Friday, April 21, 2006

Ralph Reed hits another iceberg

Now the Wall Street Journal notices that the SS Reed is taking on water:
Ralph Reed, White House confidant and an architect of the Religious Right movement, was favored to win the nomination in the Georgia lieutenant governor's race when the 2006 campaign season began.
But his work with Jack Abramoff, the former lobbyist who has admitted to trying to bribe lawmakers, is becoming a drag on Mr. Reed's first bid for public office.
Several surveys show Mr. Reed still holding a narrow lead, but with high unfavorable ratings and many voters undecided. While the Abramoff scandal has affected other campaigns, such as the re-election bid of Montana Republican Sen. Conrad Burns, the Georgia race appears the most competitive. So Mr. Reed's dilemma raises the question: Will Mr. Reed, a star of the national Republican Party, become the first campaign casualty of the Abramoff scandal when he squares off with state Sen. Casey Cagle in the July 18 primary?
In a word, yes. You can stick a fork in Reed -- he's done. If Cagle doesn't beat him in the GOP primary, Reed will lose in November -- and may take down Republican Gov. Sonny Perdue with him. Georgia Republicans are starting to realize that Reed is a sure loser, something that I've tried to point out for weeks. (See also here.)

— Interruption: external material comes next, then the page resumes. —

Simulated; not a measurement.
{"formula": "Ba3NiOs2O9", "space_group": "P-3m1", "property": "orbital make-up of the electronic states", "method": {"name": "r²SCAN+U (U = 2.4 eV on Ni), with Löwdin's projections of the states", "program": "our DFT code", "known_error": "In our tests on eleven compounds of Cr to Ni, VASP's U, which acts on other orbitals than our DFT code's, gave the d states 1 to 9 points more of the valence edge, in one made the lowest empty state another band's, and moved the d states' centre up by up to 0.4 eV and the anion's p down by up to 0.6 in the five where those were compared, while another choice of orbitals often changes a share by 10 to 60% of itself."}, "notes": ["Our DFT code projects the states on free atoms' orbitals, made orthogonal by Löwdin's method, and our own script averages over energy, so counts and shares are approximate.", "A shell's centre is the mean energy of the middle 80% of its filled states, over all its element's atoms, and its marks are the means around their 10% and 90% points. Its count includes its share of the bonds, so a formally empty shell has one too.", "What a shell has below the lowest energy that is counted, as in the 2s bands of N, O and F, is left out, so its count can be short.", "Energies are from the valence-band top, and states are counted down to −12 eV, or −17 for Ba 5p. A shell may have gaps between its marks, so its centre is a mean and needn't be a level. Weight in a distant band can pull a mark far out, and the centre too.", "The U lowers the filled states of the shell that it acts on and raises the empty ones, so these figures depend on its size.", "The shares of the highest filled and the lowest empty state are means over any states that are degenerate with them. Those within 0.3 eV can differ, since a flatter band nearby can outweigh that state.", "The rest of the states lies in shells that aren't named, such as most elements' outer s, or in no orbital, as between the atoms. Most metals' empty p shells aren't projected on, so their neighbours' counts and shares take in part of that weight.", "The empty d shell of Ba is projected on for the shares, and not for the counts.", "The d shell of Ba is wide enough to take in part of the neighbours' states, so its weight in the filled states can be too high.", "These states are calculated without spin–orbit coupling, which would split Ba 5p and Os 5d.", "The remaining notes are on the crystal's structure and ground state.", "With spin–orbit coupling a gap in r²SCAN+U is usually too narrow, so it needn't be nearer the real one than the gap without.", "The magnetic orders were compared without spin–orbit coupling, which is strong on Os, and can change which is lowest.", "r²SCAN+U can choose the wrong magnetic order, or give one to a crystal that really has none."], "caution": "The crystal's structure or ground state is in some doubt; see the notes after the results.", "values": {"filled_shells": {"Ba 5p": {"electrons_per_atom": 5.9, "centre_eV": -11.59, "lower_mark_eV": -12.0, "upper_mark_eV": -9.8}, "Ni 3d": {"electrons_per_atom": 8.1, "centre_eV": -4.39, "lower_mark_eV": -6.6, "upper_mark_eV": -2.3}, "Os 5d": {"electrons_per_atom": 5.4, "centre_eV": -4.52, "lower_mark_eV": -7.4, "upper_mark_eV": -0.3}, "O 2p": {"electrons_per_atom": 5.1, "centre_eV": -3.7, "lower_mark_eV": -6.9, "upper_mark_eV": -1.5}}, "shares_within_0.3_eV_of_the_valence_band_top_percent": {"O 2p": 50, "Os 5d": 45, "Ba 5d": 3, "the rest": 2}, "shares_within_0.3_eV_of_the_conduction_band_bottom_percent": {"Os 5d": 62, "O 2p": 30, "Ba 5d": 5, "Ni 3d": 1, "the rest": 3}, "shares_of_the_highest_filled_state_percent": {"O 2p": 51, "Os 5d": 45, "Ba 5d": 2, "the rest": 1}, "shares_of_the_lowest_empty_state_percent": {"Os 5d": 65, "O 2p": 22, "Ba 5d": 9, "Ni 3d": 2, "the rest": 2}}, "structure": {"cell": {"a": 5.695, "c": 6.987}, "sites": [["Ba", "1a", 0, 0, 0], ["Ba", "2d", "1/3", "2/3", 0.3419], ["Ni", "1b", 0, 0, 0.5], ["Os", "2d", "1/3", "2/3", 0.8336], ["O", "3e", 0.5, 0, 0], ["O", "6i", 0.1726, 0.8274, 0.6758]], "relaxed_in": "r²SCAN+U (U = 2.4 eV on Ni)", "starting_structure": "a calculated one, made by putting other elements into a structure from the Materials Project or the Crystallography Open Database and relaxing it with the learned potential PET-OMat"}, "ground_state": {"method": "r²SCAN+U", "program": "our DFT code", "energy_above_hull_meV_per_atom": 0, "magnetic_order": "antiferromagnetic"}, "notes_on_the_results": {"notes": ["The highest energy at which Ba 5p holds most of the states is −11.20 eV, and the next band begins 3.35 eV above that.", "The remaining notes are on the crystal's structure and ground state.", "The ground state's band edges weren't searched for again with spin–orbit coupling, so its gap with that may be too wide.", "The crystal has moments on Os, which has no U, and in our tests on such compounds the gap in r²SCAN+U was typically a third of HSE06's."]}, "run_times": {"this_property": ["Our DFT code, r²SCAN+U single point with density of states, 2 runs (30 atoms, 75 k-points, 484-point k-mesh for the density of states, spin-polarised): 49 to 92 s each on 16 vCPUs.", "Of these, the runs added for the analysis of the shells (methods run: r²SCAN+U) used 25 vCPU-minutes.", "Of these, the runs added for the analysis of the band edges (methods run: r²SCAN+U) used 13 vCPU-minutes.", "A calculation may also rest on runs that weren't added for it."]}}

If Jack Abramoff had been a lobbyist for defense contractors or Big Oil, no problem. But it was gambling, see? Christian conservatives in Georgia hate gambling, and those people were Reed's original base. So the thing that once made Reed such a formidable candidate in Georgia -- namely, his name-recognition with Christian conservatives -- has now come back to haunt him. Because those people now see Reed as a two-faced weasel.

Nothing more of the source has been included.